"Certainly the Oedipus Rex is a play about the blindness of man and the desperate insecurity of the human condition: in a sense every man must grope in the dark as Oedipus gropes, not knowing who he is or what he has to suffer; we all live in a world of appearance which hides from us who-knows-what dreadful reality. But surely the Oedipus Rex is also a play about human greatness. Oedipus is great, not in virtue of a great worldly position—for his worldly position is an illusion which will vanish like a dream—but in virtue of his inner strength: strength to pursue the truth at whatever personal cost, and strength to accept and endure it when found. ‘This horror is mine,’ he cries, ‘and none but I is strong enough to bear it’ (1414). Oedipus is great because he accepts the responsibility for all his acts, including those which are objectively most horrible, though subjectively innocent.

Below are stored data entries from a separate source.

Relaxed surfaces of Fe7GaAl4 (P4/mmm)

Miller indices refer to the conventional cell with roughly a = 3.0 Å, c = 16.8 Å. A slab's termination, or an adsorbate's site, needn't be the most stable one. Unless it was free, the lattice is the bulk crystal's, which may come from another functional.

A (110) slab (20 Al, 35 Fe and 5 Ga atoms, net moment 34.1 μB), relaxed in RPBE:
60
Lattice="4.1881 0 0 0 16.9097 0 0 0 22.5163" pbc="T T F"
Ga 1.747 8.457 6.731
Al 1.79 2.747 6.773
Al 1.79 14.168 6.773
Fe 1.803 0.002 6.909
Al 1.779 5.591 6.884
Al 1.779 11.324 6.884
Fe 3.906 1.35 7.108
Fe 3.906 15.565 7.108
Fe 3.865 4.166 7.167
Fe 3.845 7.037 7.179
Fe 3.845 9.877 7.179
Fe 3.865 12.748 7.167
Fe 2.267 1.329 9.007
Fe 2.304 4.126 9.016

To me Oedipus personally is a kind of symbol of the human intelligence which cannot rest until it has solved all the riddles—even the last riddle, to which the answer is that human happiness is built on an illusion.” (E.R. Dodds, “On Misunderstanding the “Oedipus Rex”’, Greece and Rome, Cambridge University Press, 1966.)
“Beyond the questions of time, change, and the multiplicity and fluidity of identity, Oedipus’ tragedy also asks whether human life is trapped in a pattern of its own or others’ making or is all random, as Jocasta says. He asks, in other words, whether the sources of such suffering lie in an overstructured or an understructured universe, absolute necessity or absolute chance. That question can have no ultimate answer. But to confront the alternatives with such total and open risk is truly to encounter the demonic Sphinx and therewith to leave behind the safe, defined spaces of house and city and cross the dangerous boundaries between man, beast and God.” (Charles Segal, Tragedy and Civilization, 248).
“It is not the action of the gods and their oracles which matter so much but rather, as Knox points out, how Oedipus thinks and feels about the nature of his pollution, and how he acts upon it….the main event is not the fulfillment of the prophecy, but the discovery by Oedipus of his own identity.” (Taboo in the Oedipus Theme, Thalia Phillies Howe, Transactions and Proceedings of the American Philological Association)
Oedipus Rex has been the poster child of Greek tragedy for much of its 2500-odd year existence. As a result of this, it carries with it nearly two and a half millennia of scholarship and criticism, with the shadows of Aristotle, Freud and many others looming large over the script. It has been a psychosexual drama and a harbinger of political unrest, a condemnation of and paean to human nature, a murder mystery and a thinly-veiled analogue for Athenian intrigue.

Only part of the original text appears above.